The way I see it, Beijing has concluded that it can no longer trust the old assurances that the US will not seek to proactively provoke conflict out of its own self interest, or be easily deterred by the prospect of massive civilian casualties from even a single successful nuclear weapon detonation counterattack.
Its first priority is to achieve MAD to safeguard itself against nuclear blackmail by the US. The second level objectives after that most basic of goals have been reached is to limit the damage to the Chinese economy in the event of a direct shooting war between the US and China.
Frankly you will have to be an idiot to think the US will not use the cover of an armed conflict to do as much damage to China’s economic heartland as it could.
While the Chinese military might be able to effectively defend themselves against direct attacks by American forces, the same cannot be said of soft civilian infrastructure all over China. China is simply too vast, even if the PLA devoted itself entirely to trying to defend civilian infrastructure, it will not have remotely enough man and assets to defend even a fraction of targets worth hitting.
This is where IC-HGV, or indeed any reliable conventional strike option against CONUS targets become invaluable. Because the only way to effectively deter the US from going to town attacking Chinese civilian infrastructure is if China makes it clear it can and will respond in kind against equivalent targets on CONUS itself.
If America wants to send tomahawks against Chinese factors, China will fire IC-HGVs at LockMart and Boeing. And that’s how you stop America from targeting your civilian infrastructure to start with and keep the fight clean.
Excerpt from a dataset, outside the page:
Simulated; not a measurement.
{"property": "migration barrier, by several methods", "host": "Cu2O", "host_structure": "cuprite", "defect": "interstitial Ni", "charge": 1, "unpaired_electrons": 1, "definition": "The highest point of the lowest path that was found on which the guest can travel without end in at least one direction, counted from the defect's lowest form (a form is a relaxed local minimum), at a fixed charge and spin. As for diffusion in equilibrium, the path needn't pass through that form, though a guest that starts there has to get out of it first. The guest may take a host atom's site while that atom stays beside it (within 3.3 Å for the lowest form, unless the path has a lower one, and about 4.7 Å on the way, or 0.3 Å more in the larger cell). It leaves out the energy to form the defect, and any trapping at others. That path is r²SCAN's, for travel in all three dimensions. A rough first look in r²SCAN tried the charges +2, +1 and 0. This one was taken as the lowest of those over part of the gap. It needn't be the stable one at a given Fermi level.", "in_every_method": "The structures are r²SCAN's, in fixed supercells on the host's r²SCAN lattice, and the other methods' values are at those. A method shares the doubts of those that it builds on. There is no zero-point, thermal or spin–orbit term, and the two functionals have no added dispersion term. The number of unpaired electrons is held. A charged cell has a uniform background, and no correction, which would nearly cancel in a barrier.", "check_against_measurements": "The only measured barriers of interstitials in oxides were of H, Li and He in TiO₂, SnO₂ and In₂O₃. The methods agreed far better with each other than with those. The search can miss a lower form or path, which no later method would mend, and a measured barrier can include trapping or be along a harder direction.", "methods": [{"method": "r²SCAN", "program": "dft", "how": "Plane-wave PAW DFT, on the host's r²SCAN lattice, with the supercell fixed and all atoms free. Forms were relaxed from many starts and joined by climbing-image elastic bands, in r²SCAN at 420 eV, in 96 sites with one mean-value k-point. The search then went on from its low forms and hops in 192 sites with one mean-value k-point. In all it took 89 relaxations and 59 bands in r²SCAN. r²SCAN's barrier is from single points on the deciding structures, at 520 eV with 2×2×2 k-points. Those runs were made earlier, and aren't among the times below.", "known_error": "It missed 5 measured barriers in oxides by 0.42 eV on average (at worst 1.16 too low).", "barrier_eV": 0.57}, {"method": "HSE06", "program": "dft", "how": "r²SCAN's value, plus the change from r²SCAN to HSE06 in self-consistent single points, in 96 sites at 520 eV with one mean-value k-point.", "known_error": "It missed 5 measured barriers in oxides by 0.44 eV on average (at worst 1.17 too low).", "barrier_eV": 0.34}, {"method": "RPA+ on r²SCAN's orbitals", "program": "dft", "how": "r²SCAN's value, plus the change from r²SCAN to exact exchange with random-phase correlation and a local short-range correction, evaluated once on r²SCAN's orbitals. That is for the whole cell of 96 sites at 500 eV, without the cores' correlation, at the one k-point (½, ½, 0).", "known_error": "It missed 5 measured barriers in oxides by 0.47 eV on average (at worst 1.16 too low). Another k-point moved its change by up to 0.24 eV in a test with a small gap, and by 0.03 or less in four others.", "doubts": ["Some of these results are doubtful; see the notes after them."], "barrier_eV": 0.44, "each_run_with_its_scf": ["84.9 minutes on 60 vCPUs, with 56 GiB", "123.4 minutes on 60 vCPUs, with 56 GiB"], "notes_on_the_results": {"doubts": ["r²SCAN's gap at that k-point is only 0.39 eV in one structure, and the RPA is unsure at small gaps."]}}, {"method": "RPA+ on HSE06's orbitals", "program": "dft", "how": "HSE06's value, plus the change from HSE06 to exact exchange with random-phase correlation and a local short-range correction, evaluated once on HSE06's orbitals. That is for the whole cell of 96 sites at 500 eV, without the cores' correlation, at the one k-point (½, ½, 0).", "known_error": "It missed 5 measured barriers in oxides by 0.47 eV on average (at worst 1.16 too low). Other k-points moved its change by up to 0.05 eV in five hops in Si and Ge.", "barrier_eV": 0.3, "each_run_with_its_scf": ["141.2 minutes on 60 vCPUs, with 77 GiB", "148.0 minutes on 60 vCPUs, with 77 GiB"]}, {"method": "CCSD(T) embedded in RPA+", "program": "dft", "how": "The value in RPA+ on HSE06's orbitals, plus the change when coupled cluster with singles, doubles and perturbative triples replaces it for 59 electrons on and around 1 Ni, 1 Cu and 3 O, in the same cell and at the same k-point. It keeps about 8 to 11 virtual natural orbitals for each occupied one, with an MP2 correction for more. The rest of the crystal stays in RPA+.", "known_error": "It missed 5 measured barriers in oxides by 0.46 eV on average (at worst 1.13 too low). A larger region or more virtual orbitals moved it by up to 0.03 eV in five simple closed-shell hops.", "doubts": ["Some of these results are doubtful; see the notes after them."], "barrier_eV": 0.35, "each_run_with_its_scf_and_rpa": ["301.1 minutes on 60 vCPUs, with 90 GiB", "235.2 minutes on 60 vCPUs, with 92 GiB"], "notes_on_the_results": {"doubts": ["The program warned of embedding_open_shell_cut, as given below."]}}], "warnings_in_those_runs": {"correlation_precision": "With these settings, the correlated method runs partly below double precision.", "embedding_open_shell_cut": "Energy differences, such as spin gaps, can be wrong by several tenths of an eV."}, "structures": {"about": "r²SCAN's places in the smaller cell, in Å, of the atoms near the change, at the minimum and then at the saddle, where like atoms are paired by nearness. The saddle needn't lie beside the minimum, so the arrows needn't show a single hop, and an atom's periodic image may be nearer to the guest than the place that is shown. A star marks CCSD(T)'s region.", "unit_cell_ang": [[4.246, 0.0, 0.0], [0.0, 4.246, 0.0], [0.0, 0.0, 4.246]], "supercell_ang": [[8.491, 0.0, 8.491], [0.0, 8.491, 8.491], [-8.491, 0.0, 8.491]], "atoms": ["Ni* 0.00 0.00 0.00 → -0.89 -0.51 0.34", "Cu* -2.41 0.13 -0.09 → -2.91 0.59 -0.16", "O* -3.23 -1.06 1.07 → -3.01 -1.01 0.97", "O* 1.10 -1.10 1.08 → 0.97 -1.06 1.00", "O* -1.09 1.11 -1.08 → -1.04 0.97 -0.99", "Cu -4.24 2.12 -0.01 → -4.47 2.33 -0.01", "Cu 0.12 -2.41 0.09 → 0.24 -2.54 -0.04", "Cu -0.11 0.13 -2.38 → -0.01 -0.03 -2.17", "Cu 0.12 -0.11 2.38 → 0.20 0.02 2.42", "Cu 2.41 -0.11 0.10 → 2.12 -0.02 -0.01", "Cu -0.11 2.41 -0.09 → 0.00 2.14 0.00", "Cu -4.24 0.02 -2.11 → -4.35 0.08 -2.11", "Cu -2.17 2.18 -2.16 → -2.07 2.06 -2.09", "Cu -2.12 -2.10 2.10 → -2.04 -2.09 2.10", "Cu -4.27 -0.01 2.14 → -4.13 -0.02 2.09", "O -5.32 1.08 -1.07 → -5.44 1.15 -1.06", "Cu -2.10 2.11 2.10 → -2.20 2.13 2.07", "Cu -4.27 -2.13 0.00 → -4.15 -2.10 -0.01", "O -3.17 3.18 1.05 → -3.28 3.26 1.07", "Cu -2.11 -2.12 -2.10 → -2.10 -2.13 -2.06", "O -1.07 -3.23 -1.07 → -1.06 -3.33 -1.12", "O -1.05 1.07 3.20 → -1.13 1.11 3.18"]}, "run_times": ["r²SCAN single point, in the DFT code, 2 runs (97 atoms): 49 to 59 s each on 16 vCPUs (AMD EPYC).", "HSE06 single point, in the DFT code, 2 runs (97 atoms): 415 to 460 s each on 16 vCPUs (AMD EPYC).", "RPA+ single point on r²SCAN's orbitals, in the DFT code, 2 runs (97 atoms): 5,097 to 7,405 s each on 60 vCPUs (AMD EPYC, Intel Xeon).", "RPA+ single point on HSE06's orbitals, in the DFT code, 2 runs (97 atoms): 8,474 to 8,882 s each on 60 vCPUs (Intel Xeon).", "CCSD(T) within RPA+ single point on HSE06's orbitals, in the DFT code, 2 runs (97 atoms): 14,110 to 18,070 s each on 60 vCPUs (AMD EPYC, Intel Xeon)."]}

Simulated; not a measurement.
{"formula": "K2TbTmO4", "space_group": "P2/m", "property": "relaxed structure and formation energy", "method": {"name": "r²SCAN", "program": "our DFT code", "known_error": "On compounds of trivalent lanthanides with 4f in the core in our tests, it missed measured volumes by 1.5% and five formation enthalpies by 0.1 eV per atom on average. Its competing phases and elements may have used any of our builds. Put on one zero, their energies agreed within 0.13 meV per atom in nine of ten, but about one magnetic run in fifty ended in another state."}, "notes": ["A learned potential took the relaxation's first steps, and DFT finished it. No distortion of lower symmetry was looked for, except any that an order of spins or orbitals brings, so the crystal may be unstable against one.", "The hull is built from a list of measured and predicted phases of these elements, in the same method. Most of those were relaxed by a learned potential and then loosely by DFT, which in a few left the potential's cell as it was.", "A label such as K1 counts that element's sites, in the structure's order.", "The formation energy is relative to bcc K, hcp Tb (taken without spin, though weak 5d moments would lower that metal by about 20 meV per atom in r²SCAN with 4f frozen), hcp Tm (taken without spin, though weak 5d moments would lower that metal by about 25 meV per atom in r²SCAN with 4f frozen) and O₂ molecules.", "Our list of phases has no other structure of this formula, so none was compared.", "Tb and Tm are calculated as trivalent, with their 4f electrons held in the core, so those moments and levels are left out. Their PAW files are pslibrary's, regenerated with an added f projector that was set by agreement with VASP.", "The gap in r²SCAN is usually too narrow, unless a real 4f level lies inside it."], "structure": {"cell": {"a": 5.945, "b": 3.431, "c": 6.497, "beta": 107.75}, "sites": [["K", "1a", 0, 0, 0], ["K", "1e", 0.5, 0.5, 0], ["Tb", "1f", 0, 0.5, 0.5], ["Tm", "1g", 0.5, 0, 0.5], ["O", "2m", 0.2342, 0, 0.6861], ["O", "2n", 0.277, 0.5, 0.3154]], "relaxed_in": "r²SCAN", "before_relaxation": {"source": "a calculated one from the Alexandria database", "space_group": "P2/m", "cell": {"a": 6.001, "b": 3.464, "c": 6.566, "beta": 107.71}, "sites": [["K", "1a", 0, 0, 0], ["K", "1e", 0.5, 0.5, 0], ["Tb", "1f", 0, 0.5, 0.5], ["Tm", "1g", 0.5, 0, 0.5], ["O", "2m", 0.2332, 0, 0.6851], ["O", "2n", 0.2768, 0.5, 0.3162]]}}, "values": {"formation_energy_eV_per_atom": -3.054, "energy_above_hull_meV_per_atom": 4, "band_gap_eV": 4.47, "gap_is_direct": false, "least_direct_gap_eV": 4.51, "density_g_per_cm3": 6.18, "volume_Å3_per_atom": 15.78, "magnetic_order_without_4f_moments": "none", "dimensions_of_bonding": 3, "is_polar": false, "nearest_neighbours_Å": {"Tm–O": 2.26, "Tb–O": 2.31, "K–O": 2.76}, "neighbours": {"K1": "6 O (4 at 2.79 and 2 at 2.80 Å) [KO₆ octahedron, angles 76 to 104°]", "K2": "6 O at 2.76 Å [KO₆ octahedron, angles 75 to 105°]", "Tb": "6 O at 2.31 Å [TbO₆ octahedron, angles 82 to 98°]", "Tm": "6 O (2 at 2.26 and 4 at 2.27 Å) [TmO₆ octahedron, angles 82 to 98°]", "O1": "1 Tm at 2.26 Å, 2 Tb at 2.31 Å and 3 K (2 at 2.76 and 1 at 2.80 Å)", "O2": "2 Tm at 2.27 Å, 1 Tb at 2.31 Å and 3 K (1 at 2.76 and 2 at 2.79 Å)"}, "shortest_distances_of_other_pairs_Å": {"K–K": 3.43, "Tb–Tb": 3.43, "Tm–Tm": 3.43, "Tb–Tm": 3.43, "K–Tb": 3.67, "K–Tm": 3.67}, "lowest_mixture_of_other_formulas": [{"formula": "KTbO2", "space_group": "R-3m", "share_of_atoms": 0.5, "formation_energy_eV_per_atom": -3.01, "structure_is_by_analogy": true}, {"formula": "KTmO2", "space_group": "R-3m", "share_of_atoms": 0.5, "formation_energy_eV_per_atom": -3.105, "structure_is_from": "the Materials Project"}], "energy_above_that_mixture_meV_per_atom": 4}, "notes_on_the_results": {"notes": ["Through its 6 O, Tb shares edges with 2 Tb and 4 Tm. Through its 6 O, Tm shares edges with 4 Tb and 2 Tm. That count leaves out K.", "Holding 4f in the core leaves false steps in formation energy from one lanthanide to the next. In our tests against measurement, and relative to La₂O₃, the sesquioxides in plain r²SCAN are bound too weakly by 0.4 eV for each Pr, 0.25 for Nd and 0.1 for Sm, and too strongly by up to 0.1 for Tb to Er and 0.2 for Tm. Gd's and Lu's, with 4f in the valence, are 0.15 and 0.2 too weak on that scale. The steps are smaller in alloys. The energy above the hull mostly cancels these steps. A frozen 4f shell overstates the lanthanides' contraction. In our r²SCAN tests against measured cells, insulators' volumes were typically 2% too large with Pr or Nd and 1 to 2% too small with Dy to Tm, against 0.5% too large with Y, La or Lu. Tb's filled 4f level can really lie above the anions' bands, and narrow the gap greatly. Tb₂O₃'s measured optical gap is 3.8 eV (quoted by Gillen et al., arXiv:1208.0503), while in our test HSE06 gave 5.1 with Tb's 4f shell frozen. Tm's empty 4f level may really lie below the conduction band, and narrow the gap.", "No moments survive from a start with parallel spins.", "The band gap is indirect, from Γ to the zone-boundary point k = (0.5, 0.5, −0.5). The least direct gap lies at Γ. Here k is in the reciprocal axes of the conventional cell."]}, "run_times": {"relaxation_and_ground_state": ["The learned potential PET-OMat, first guess at the structure, which DFT may not use (8 atoms): 10 s on 4 vCPUs (AMD EPYC).", "Our DFT code, r²SCAN single point, 2 runs (8 atoms): 9 s (72 k-points, spin-polarised) and 14 s (300 k-points) on 4 vCPUs (Intel Xeon).", "Our DFT code, r²SCAN relaxation (8 atoms, 72 k-points, 5 steps): 18 s on 4 vCPUs (Intel Xeon).", "Our DFT code, r²SCAN single point with band energies, 2 runs (8 atoms, 72 k-points): 9 s (bands at 10 k-points) and 11 s (bands at 137 k-points) on 4 vCPUs (Intel Xeon).", "Together these used 4.7 vCPU-minutes."]}}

I absolutely believe that China committing to MAD (or at least, significantly enhanced nuclear deterrent capability) is a significant massive paradigm in terms of China's threat assessment and existing strategy.
And the only reason that we can have the ability to talk about MAD, is because of the demonstrated infrastructure and systems that we now have clear evidence of.
I do not believe that level of political and strategic posture is something we could have talked about or entertained prior to having significant evidence of it.
Similarly, I do not think we yet have the evidence or preconditions yet to talk about PLA conventional intercontinental strikes against CONTUS as part of its doctrine. That is a significant change and expansion in its strategy and the geopolitical balance that exists, and I think a significant threshold similarly must be reached before it can be considered as a likely doctrine.